In Spring 2026, the West of England Mayoral Combined Authority in partnership with North Somerset will work with central government to lay regulations to establish a Strategic Planning Board (SPB) in line with the Planning and Infrastructure Act 2025. The SPB will bring together the Mayor and leaders of the four councils to take forward work on the SDS and will act as the statutory decision-making group.

We need to work together to tackle the housing crisis, deliver growth, and protect our planet. I know that leaders across the West share those priorities. We need to build the right homes in the right places, with the services and infrastructure that people need and deserve.

Helen Godwin
Helen Godwin – Mayor of the West of England

Provisional timetable

Stage 1 - from Summer 2025

SDS initiation and scoping, including:

  • Commissioning evidence base
  • Establishing working groups and wider governance

Initial stakeholder engagement

Stage 2 - Summer/ Autumn 2026

Initial public engagement on a vision for the SDS.

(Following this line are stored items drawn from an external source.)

Ba 8.431 -0.034 -14.394
Ba 8.453 4.255 -14.386
O 6.38 -6.348 -14.302
Ba 8.444 -4.196 -14.336
O 6.295 -2.105 -14.31
O 10.558 -2.116 -14.324
Ba 4.232 -0.004 -14.349
Ba 12.68 -0.027 -14.331
O 6.337 2.106 -14.332
O 10.559 2.124 -14.325
Zr 6.292 -2.14 -12.253
Zr 10.559 -2.11 -12.275
Zr 6.341 2.115 -12.346
Zr 10.554 2.11 -12.337
Zr 6.383 -6.312 -12.244
O 6.337 -4.226 -12.216
O 10.604 -4.23 -12.225
O 4.189 -2.098 -12.162
O 8.435 -2.115 -12.248
O 12.685 -2.112 -12.246
O 6.353 0.009 -12.198
O 10.516 0.007 -12.228
O 4.261 2.094 -12.159
O 8.447 2.112 -12.17
O 10.543 4.214 -12.192
Sr 8.447 -0.184 -10.588
Sr 8.451 4.406 -10.583
Sr 4.221 -0.002 -10.239
Sr 4.271 -4.275 -10.12
Sr 8.398 -4.173 -10.123
Se 6.352 -6.379 -9.492
Se 6.319 -2.075 -9.49
Se 10.559 -2.115 -9.504
Se 6.325 2.122 -9.465
Se 10.563 2.097 -9.461
Zr 8.453 2.108 -8.213
Se 8.438 -0.011 -6.957
Se 8.458 4.234 -6.951
Se 4.186 -4.235 -6.924
Se 8.486 -4.213 -6.918
Se 4.223 0.004 -6.912
Sr 6.378 -6.282 -6.29
Sr 6.285 -2.164 -6.294
Sr 10.563 -2.107 -6.169
Sr 2.296 -2.123 -5.832
Sr 6.157 2.117 -5.831
O 4.208 -6.374 -4.253
O 8.466 -2.079 -4.258
Zr 4.248 -4.271 -4.163
O 6.336 -4.226 -4.186
Zr 8.422 -4.181 -4.162
O 10.569 -4.245 -4.22
O 4.227 -2.127 -4.17
O 2.107 -0.043 -4.198
O 6.344 0.041 -4.199
O 10.55 0.019 -4.219
O 4.223 2.123 -4.174
O 8.45 2.111 -4.244
Zr 4.226 -0.001 -4.147
Zr 8.446 0.001 -4.078
Zr 8.453 4.218 -4.067
Ba 6.359 -6.325 -2.076
O 4.216 -4.275 -2.106
O 8.459 -4.181 -2.106
Ba 6.308 -2.127 -2.086
Ba 10.564 -2.119 -2.055
O 4.229 -0.003 -2.099
O 8.45 -0.002 -2.092
O 8.442 4.226 -2.083
Ba 2.143 -2.124 -2.027
Ba 6.313 2.129 -2.03
Zr 4.215 -4.241 0.001
Zr 8.446 -4.212 -0.005
O 4.226 -2.118 -0.018
O 2.12 -0.007 -0.009
Zr 4.225 0.003 -0.022
O 6.336 0.004 -0.002
Zr 8.444 -0.003 0.001
O 10.553 0.001 -0.011
O 4.228 2.116 -0.021

One interstitial Zr atom (Ba10O40Se10Sr10Zr16, charge +3, atomic moments summing to 0.7 μB), relaxed in r2SCAN:
86
Lattice="8.4477 4.2239 0 4.2239 -8.4477 0 2.1119 2.1119 -16.4173" pbc="T T T"
O 6.336 -4.231 -16.397
O 8.444 -2.113 -16.411
O 12.676 -2.114 -16.399
O 10.557 0.004 -16.411
Zr 2.125 2.111 -16.392
O 10.559 4.223 -16.413
Ba 8.434 -0.031 -14.381
Ba 8.45 4.245 -14.378
O 6.375 -6.344 -14.306
Ba 8.447 -4.202 -14.332
O 6.303 -2.108 -14.312
O 10.554 -2.114 -14.327
Ba 4.225 -0.009 -14.338
Ba 12.678 -0.026 -14.329
O 6.342 2.109 -14.326
O 10.559 2.123 -14.321
Zr 10.558 -2.112 -12.269
O 12.681 -2.12 -12.254
Zr 6.333 2.108 -12.316
Zr 10.561 2.108 -12.311
Zr 6.372 -6.318 -12.242
O 6.338 -4.226 -12.228
O 10.597 -4.229 -12.242
O 4.199 -2.095 -12.188
Zr 6.302 -2.137 -12.249
O 8.437 -2.101 -12.249
O 6.359 0.006 -12.213
O 10.519 0.006 -12.24
O 4.251 2.091 -12.184
O 8.447 2.115 -12.175
O 10.533 4.216 -12.21
Sr 8.447 4.355 -10.566
Sr 8.447 -0.14 -10.543
Sr 4.226 -0.003 -10.204
Sr 4.264 -4.273 -10.11
Sr 8.41 -4.185 -10.114
Se 6.338 -6.375 -9.506
Se 6.335 -2.08 -9.507
Se 10.561 -2.115 -9.527
Se 6.273 2.122 -9.46
Se 10.629 2.095 -9.457
Zr 8.451 2.135 -8.205
Se 8.435 -0.054 -6.966
Se 4.195 -4.229 -6.905
Se 8.483 -4.219 -6.908
Se 4.222 -0.003 -6.894
Se 8.456 4.306 -6.95
Sr 6.384 -6.293 -6.298
Sr 6.296 -2.15 -6.318
Sr 10.555 -2.103 -6.206
Sr 2.249 -2.115 -5.859
Sr 6.199 2.113 -5.864
O 4.21 -6.36 -4.218
Zr 4.246 -4.261 -4.166
O 10.567 -4.255 -4.202
O 6.339 -4.229 -4.178
Zr 8.428 -4.191 -4.168
O 4.212 -2.124 -4.16
O 8.469 -2.086 -4.229
O 2.107 -0.042 -4.181
Zr 4.223 -0.002 -4.153
O 6.342 0.034 -4.187
O 10.553 0.019 -4.21
O 4.235 2.119 -4.168
O 8.45 2.114 -4.234
Zr 8.446 -0.005 -4.106
Zr 8.449 4.225 -4.096
Ba 6.354 -6.33 -2.082
O 4.218 -4.262 -2.101
O 8.456 -4.189 -2.104
Ba 6.309 -2.125 -2.09
Ba 10.566 -2.119 -2.069
O 4.231 -0.003 -2.096
O 8.451 0.013 -2.095
O 8.44 4.23 -2.087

Stage 3 - Summer / Autumn 2027

Publication of draft SDS and public consultation.

Stage 4 - throughout 2028

Examination in public, following submission to the Planning Inspectorate.

Stage 5 - Spring 2029

Adoption, monitoring, and review.

Guiding principles for developing a West of England SDS

The Growth Strategy will be, in line with government guidance, the ‘guiding star’ for any Spatial Development Strategy and other plans and strategies. The SDS should build on the work of the Local Plans already developed by North Somerset and the regional authority’s constituent authorities, Bath & North East Somerset, Bristol, and South Gloucestershire.

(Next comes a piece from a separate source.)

C 10.661 -3.149 6.157
C 15.992 -3.148 6.155
C 21.324 -3.149 6.154
Si 3.553 -2.523 6.158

The West of England Combined Authority Committee have agreed to joint working principles and aims for developing the Spatial Development Strategy. These are:

  • Co-development and equality of participation. All unitary authorities participate as equal partners with respect for different priorities and relationships. Political engagement will be sought at all levels. Formal voting will take place on a majority basis.
  • Timing and momentum. Meeting the Government’s ambitious timeline for SDS delivery this Parliament will require working at pace, balancing the ambition of allowing sufficient space and time for internal discussions with the need for agile decision making.
  • Strategic. The SDS will focus on addressing strategic / regional challenges, leaving local matters to be determined at the local level.
  • Evidence and infrastructure-led. The SDS must be based on a proportionate, yet robust, evidence base, with all policies and proposals justified and capable of withstanding challenge at examination. Where possible, we will utilise evidence from UA local plans, rather than commissioning it new.
  • Integration. The SDS must be fully integrated with and support the delivery of key national, regional and local priorities and programmes, taking strategic direction from the Growth Strategy.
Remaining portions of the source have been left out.